How to Get Pre-Approved for a Mortgage
Learn the step-by-step process to get mortgage pre-approval, what documents you need, and how it helps when house hunting.
- Check your credit score and gather financial documents. Pull your credit report from annualcreditreport.com and check your score through your bank or credit card company. Gather 2 years of tax returns, recent pay stubs, bank statements for all accounts, and documentation of any other income sources. Most lenders want to see a credit score of 620 or higher for conventional loans, though some programs accept lower scores.

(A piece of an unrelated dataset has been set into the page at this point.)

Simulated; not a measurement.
{"formula": "Ca0.492Mg0.508O", "space_group": "Fm-3m", "property": "random alloy", "of": {"alloy": "Ca1-xMgxO", "x": 0.508}, "method": {"name": "r²SCAN on a special quasirandom cell of 130 atoms, at 0 K and without the entropy of mixing; the gap is HSE06's without spin–orbit coupling, self-consistent on one k-point, plus what a dense mesh adds in the end members, and with degenerate band edges averaged", "program": "The DFT code, and icet 4.0 for the arrangement", "known_error": "In our tests on four oxides of alkali or alkaline-earth metals to which it gave over 4 eV, HSE06 was 1.0 to 1.7 eV narrower than the measured band gap; in 15 alloys, mostly of tetrahedral semiconductors, its bowing was 0.2 eV off on average."}, "notes": ["The distances are means over each shared site's 6 nearest atoms.", "The formation energy is relative to fcc Ca, hcp Mg and O₂ molecules.", "Our list of phases has no other structure of this formula, so none was compared.", "In hindsight, the tests on four oxides probably overstate HSE06's error by about a fifth, since for Li₂O and CaO they set its indirect gap against a measured one that is probably direct. With its direct gaps for those two, HSE06 is about 0.8 to 1.35 eV too narrow."], "structure": {"cell": {"a": 4.526}, "sites": [[{"Ca": 0.492, "Mg": 0.508}, "4a", 0, 0, 0], ["O", "4b", 0.5, 0.5, 0.5]], "relaxed_in": "r²SCAN", "starting_structure": "one between the relaxed CaO and MgO, both begun in the structure of CaO, which is a measured one from the Crystallography Open Database"}, "values": {"band_gap_eV": 5.83, "band_gap_with_spin_orbit_eV": 5.82, "gap_type": "direct", "valence_top_at": "Γ", "conduction_bottom_at": "Γ", "bowing_at_this_x_eV": 2.39, "end_members_gaps_in_this_structure_eV": {"CaO": 5.31, "MgO": 6.54}, "mixing_energy_meV_per_atom": 108.0, "interaction_parameter_eV_per_shared_site": 0.864, "formation_energy_eV_per_atom": -2.986, "density_g_per_cm3": 3.44, "volume_Å3_per_atom": 11.59, "volume_above_vegards_law_percent": 2.1, "mean_nearest_neighbour_distances_Å": {"Ca–O": 2.32, "Mg–O": 2.21}}, "ground_state": {"method": "r²SCAN", "program": "dft", "energy_above_hull_meV_per_atom": 108}, "notes_on_the_results": {"notes": ["The bowing is of the gap at Γ, which is 6.31 eV in CaO and 6.54 in MgO.", "The structure is the supercell's average, in CaO's symmetry, and the atoms lie up to 0.22 Å from its sites. A learned potential took the relaxation's first steps, and DFT finished it."]}, "run_times": {"this_property": ["r²SCAN single point, 6 runs (2 atoms): from 3 s (7×7×7 k-mesh, spin-polarised) to 5 s (520 k-points) on 4 vCPUs, summing to 24 s.", "r²SCAN relaxation, 2 runs (2 atoms): 4 s (8×8×8 k-mesh, 5 steps) and 5 s (7×7×7 k-mesh, 4 steps) on 4 vCPUs.", "r²SCAN relaxation (130 atoms, 2×2×2 k-mesh, 4 steps): 75 s on 16 vCPUs (AMD EPYC).", "r²SCAN single point with band energies, 6 runs (2 atoms): from 2 s (7×7×7 k-mesh, bands at 73 k-points) to 4 s (65 k-points, bands at 2 k-points) on 4 vCPUs, summing to 20 s.", "r²SCAN single point with band energies (130 atoms, 1 k-point, bands at 1 k-point): 20 s on 16 vCPUs (AMD EPYC).", "The learned potential PET-MAD, first guess at the structure, which DFT may not use (2 atoms): 13 s on 4 vCPUs (AMD EPYC).", "The learned potential PET-MAD, relaxations of the shaken end members, with the choice of their supercell (130 atoms): 45 s on 4 vCPUs (AMD EPYC).", "HSE06 single point with band energies, 4 runs (2 atoms, bands at 2 k-points): from 4 s (7×7×7 k-mesh) to 6 s (65 k-points) on 16 vCPUs (AMD EPYC), summing to 20 s.", "icet and the learned potential PET-MAD, search for a special quasirandom structure, and its relaxation to start DFT from (130 atoms): 99 s on 4 vCPUs (AMD EPYC).", "r²SCAN+SOC single point with band energies, 2 runs (2 atoms, 65 k-points, bands at 2 k-points): 4 s each on 4 vCPUs (AMD EPYC).", "HSE06 single point with unfolded bands (130 atoms, 1 k-point, bands at 1 k-point): 16 min on 16 vCPUs (AMD EPYC).", "Together these used 5.0 vCPU-hours.", "Its runs, timed or not, include those on its pure end members."]}}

- Calculate how much house you can afford. Use the 28/36 rule as a starting point: your monthly housing payment shouldn't exceed 28% of gross monthly income, and total monthly debt payments shouldn't exceed 36%. Include property taxes, insurance, and HOA fees in your housing calculation. This gives you a realistic target before lenders tell you their maximum.
- Shop around with multiple lenders. Apply with 3-5 different lenders within a 14-45 day window so credit inquiries count as one for scoring purposes. Compare banks, credit unions, and mortgage brokers. Each will run a hard credit check and review your documents to determine how much they'll lend and at what interest rate.
- Submit your formal pre-approval application. Choose your preferred lender and complete their full application with all required documents. The lender will verify your employment, income, assets, and debts. This process typically takes 3-10 business days and results in a pre-approval letter stating the loan amount, estimated interest rate, and expiration date.
- Use your pre-approval letter strategically. Include the pre-approval letter with every offer you make on a home. It shows sellers you're a serious buyer with confirmed financing, making your offer more competitive. Remember that pre-approval letters typically expire after 60-90 days, and you'll need final approval after you're under contract.